The scarcity of trucks (and drivers) also results in longer delivery times and higher shipping costs, which are causing problems for auto carriers, retail, food manufacturing and food service markets. Some restaurants are turning to more expensive local produce rather than gambling on cross-country deliveries.
The lack of trucks also means that used trucks are going for higher prices. According to J.D. Power, the cost of late-model trucks in 2018 was 6.2% higher than during 2017.
Truck leasing is also on the rise, according to Holland, whose company offers the service. “The ability to now leverage critical data and analytics is playing a major role in helping fleets decide whether to lease versus purchase,” says Holland, “especially since this data can identify specific costs that affect the bottom line over time in both a lease or purchase scenario.”

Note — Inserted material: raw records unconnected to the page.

Simulation summary

Co4PtNi in P-6m2
functional: PBEsol
energy of formation: 0.04 eV per atom

C12H16Cl2AgN4O2 in P-1, No. 2
functional: HSE06+D3(BJ)
volume: 10.2 Å³ per atom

Calculated properties

| compound | space group | system | theory | result | experiment |
|---|---|---|---|---|---|
| wurtzite MgO | P63mc | - | r2SCAN | computed largest gap near E_F 4.220 eV; computed occupied-unoccupied gap 4.220 eV | MgO (Fm-3m): band gap = 7.7 eV (approximate) |
| β-silver telluride (0 0 1) surface | P21/c, #14 | 11.4 Å film | PBEsol | γ_surf 0.49 J/m² | - |
| orthorhombic germanium monosulfide | Pnma, #62 | atomically thin sheet, 3 layers | rev-vdW-DF2 | electron affinity χ 3.77 eV | GeS (Pnma): electron affinity = 4.11 eV (photoemission ionisation energy minus band gap) |
| claudetite (arsenic(III) oxide) | - | atomically thin sheet, 1 layer | HSE06@PBE | computed VBM–CBM gap 5.43 eV | bulk As2O3 (monoclinic, P21/c): band gap = 4.0 eV |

Calculated properties

We ran AM05 on B20 MnSi (P213, No. 198) and found that its spin magnetic moment of Mn is 0.85 μB. Measurements on MnSi (P213) find an ordered moment of 0.4 μB (cubic B20, for Mn, 0 K).

When Ca2AlNbO6 (P21/c) is calculated with r2SCAN+D4, the lattice parameter along the a axis is 5.348 Å, the lattice parameter b is 5.414 Å, the lattice parameter c is 9.277 Å and the crystallographic angle β is 125.08 °. Experiment gives it a = 5.378, b = 5.415 Å (X-ray powder diffraction, on the paper's own axes).

We ran vdW-DF3-opt2 on ScCl3 (R-3) and found that its lattice parameter along the a axis is 6.323 Å and its lattice parameter c is 17.444 Å. Experimentally, it has a = 6.39, c = 17.82 Å (DO5).

We ran optB88-vdW on monoclinic KCu3S2 (C2/m, No. 12) and found that its calculated band gap is 0.46 eV. When it is measured, the band gap is 1.46 eV (powder, UV-vis absorption).

We ran PBE+D3 on Na3Li(SO4)2·6H2O (R3c) and found that its elastic stiffness constant C33 is 57.9 GPa, its elastic stiffness constant C44 is 14.8 GPa and its elastic stiffness constant C66 is 17.0 GPa.

When Tl4Ta2S11 (P-1) is calculated with optB86b-vdW, the calculated direct band gap is 1.42 eV.

We ran G0W0 and the Wannier-Mott model, for the lowest exciton, which may be dark or indirect on Tl2SnS3 (C2/m) (on the r2SCAN+rVV10 structure) (remark: with the binding by the Wannier–Mott model) and found that its calculated optical band gap is 1.82 eV. As measured, it has a band gap of 1.44 eV (indirect).

When hexagonal LuCo3B2 (P6/mmm, No. 191) is calculated with rVV10, the formation energy per atom is -0.48 eV per atom.

We ran rVV10 on Pb (Fm-3m) and found that its P-wave velocity is 2.30 km s⁻¹, its vT is 1.03 km s⁻¹ and its θD is 107 K. Experimentally, it has a longitudinal speed of sound of 2160 m/s (rolled), a transverse speed of sound of 710 m/s (fcc, 293 K) and a Debye temperature of 86 K (fcc).

We ran vdW-DF3-opt2 on skutterudite PrRu4P12 (remark: 4f moments left out) and found that its net spin moment is 0.00 μB/atom.

We ran revTPSS on orthorhombic Mg10Si3O14(OH)4 (Pnn2, No. 34) and found that its V/N is 9.0 Å³ per atom. As measured, it has a volume of 8.94 Å³/atom (diffraction).

When monoclinic Sm2O3 (C2/m, No. 12) is calculated with HSE06+D3, the V/N is 14.5 Å³ per atom. In experiments on Sm2O3 (C2/m), the volume is 14.97 Å³/atom (diffraction).

We ran optB88-vdW on A15 Cr3Ga (Pm-3n, No. 223) and found that its net spin moment is 0.00 μB/atom.

When rhombohedral BiSbTeSe2 (R3m, No. 160) is calculated with GGA-PBEsol, the εs is 79.4. Experimentally, BiSbTeSe2 (alloy, R-3m) has a static permittivity of 200 (in the basal plane, Drude-Lorentz fit of far-infrared reflectivity).

We ran revPBE+D3 on orthorhombic Bi2ZnB2O7 (Pba2, No. 32) and found that its lattice parameter along the a axis is 10.870 Å, its lattice parameter b is 10.991 Å and its lattice parameter c is 4.924 Å. In the lab, it shows a = 10.823, b = 11.016, c = 4.884 Å (293 K, diffraction, on the paper's own axes).

When δ-NaAsSe2 is calculated with PBE0, the formation energy per atom is -0.61 eV per atom.

We ran BEEF-vdW on monoclinic Rb3Ta2AsS11 (Cc, No. 9) and found that its lattice parameter along the a axis is 14.869 Å, its lattice parameter b is 13.375 Å, its lattice parameter c is 9.916 Å and its crystallographic angle β is 98.05 °.

We ran vdW-DF3-opt2 on hexagonal InGaO3 and found that its lattice parameter along the a axis is 3.342 Å and its lattice parameter c is 12.128 Å. Experimentally, it has a = 3.31, c = 12.039 Å (diffraction).

When Ba2ZnSi2O7 (C2/c) is calculated with PBE0 (remark: of the electrons alone, at long wavelengths), the optical index n is 1.69 and the double refraction is 0.0228.

When B1 RbBr is calculated with revPBE, the calculated band gap is 4.29 eV. Measurements on RbBr (Fm-3m) find a band gap of 7.2 eV (rock salt, mostly low-temperature values).

We ran PBE+D3 on eulytite (Bi4Si3O12) and found that its εs is 16.8. In experiments on it, the static permittivity is 13.7 (eulytite, single crystal, 298 K).

We ran rev-vdW-DF2 on cubic perovskite RbCoF3 and found that its formation energy per atom is -2.29 eV per atom.

When alpha-CaSiN2 (with r2SCAN cell and atomic positions) is calculated with B3LYP, the calculated band gap is 5.21 eV. Experimentally, it has an optical gap of 4.5 eV (at an unstated temperature, by diffuse reflectance).

We ran rev-vdW-DF2 on Heusler Co2FeGe and found that its V/N is 11.6 Å³ per atom.

When brucite (Mg(OH)2) is calculated with GGA-PBEsol (remark: the highest of several in any direction), the νLO(Γ) is 3701 1/cm.

When tetragonal RbPb2Br5 (I4/mcm, No. 140) (geometry from r2SCAN plus rVV10 nonlocal correlation) is calculated with QSGW with the vertex, the calculated band gap is 5.36 eV. When it is measured, the optical gap is 3.47 eV (polarized optical absorption edge).

We ran LC-ωPBE on wolframite-type NiWO4 (lattice parameters and atomic positions from r2SCAN+U) and found that its calculated band gap is 9.17 eV. As measured, it has an optical gap of 3.0 eV (from a Tauc plot that assumes an indirect gap, at room temperature, by optical absorption, on a platelet of compacted powder).

When Pd (Fm-3m) is calculated with PBE+D3, the P-wave velocity is 4.67 km s⁻¹, the vT is 2.06 km s⁻¹ and the θD is 279 K. In experiments on it, the longitudinal speed of sound is 4.68 km/s, the transverse speed of sound is 2.005 km/s (cubic, 0 K) and the Debye temperature is 274 K (compiled low-temperature limit).

When B1 NaCl is calculated with revTPSS, the formation energy per atom is -1.88 eV per atom. In the lab, it shows a formation enthalpy of -411.15 kJ/mol, or -2.1307 eV/atom (halite, 298 K).

We ran r2SCAN+rVV10 on orthorhombic Th2Se5 (Pbcn, No. 60) and found that its V/N is 24.4 Å³ per atom. Measurements on it find a volume of 24.07 Å³/atom (diffraction).

We ran revPBE on tetragonal Sr2ZnSn2OS6 (P-421m, No. 113) and found that its lattice parameter along the a axis is 9.884 Å and its lattice parameter c is 6.503 Å. As measured, it has a = 9.664, c = 6.33 Å (tetragonal).

When α-GeS is calculated with GGA-PBEsol, the electronic contribution to the dielectric constant is 16.4. Measurements on it find an electronic permittivity of 14.8 (along c).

And the truck shortage is causing, well, the truck shortage. The scarcity of trucks is driving spot rates higher, and as mentioned, those rates are making companies look to purchase more trucks. And of course, many of the parts needed to manufacture new trucks and trailers are shipped by…truck. In fact, trailer maker Wabash National Corp.’s net income fell due to operational issues that included delayed deliveries—even as the company posted its second-highest revenue ever.
Some industry professionals don’t see the new truck sales boom continuing. “Very rarely does this magnitude of orders completely make its way to retail sales, with higher cancellation rates typical at some later date,” R.W. Baird & Co. analyst David Leiker wrote to investors. “There’s no penalty for fleets to cancel orders,” says Ake. “You’re going to see that start next year, and when it happens, it’s the first signal the equipment markets are starting to slow.”
Navistar Chief Executive Troy Clarke doesn’t see that happening. “We feel very good about where we are today. We have good visibility into [the first quarter] next year. There are not a lot of cancellations. The specifications are defined, and the trucks are lined up in our production lines.” And many truck sales outlets are optimistic. “Dealers with enough wherewithal to support large inventories are indeed driving build and order demands,” said the Kriete Group’s David Kriete.
Of course, a weakening economy would slow sales, and recently imposed tariffs could impact manufacturing. “While the vast majority of our materials are purchased domestically, some secondary components may be sourced on a global level and, as such, be subject to tariffs, particularly the latest round of tariffs,” says Wabash CEO Brent Yeagy.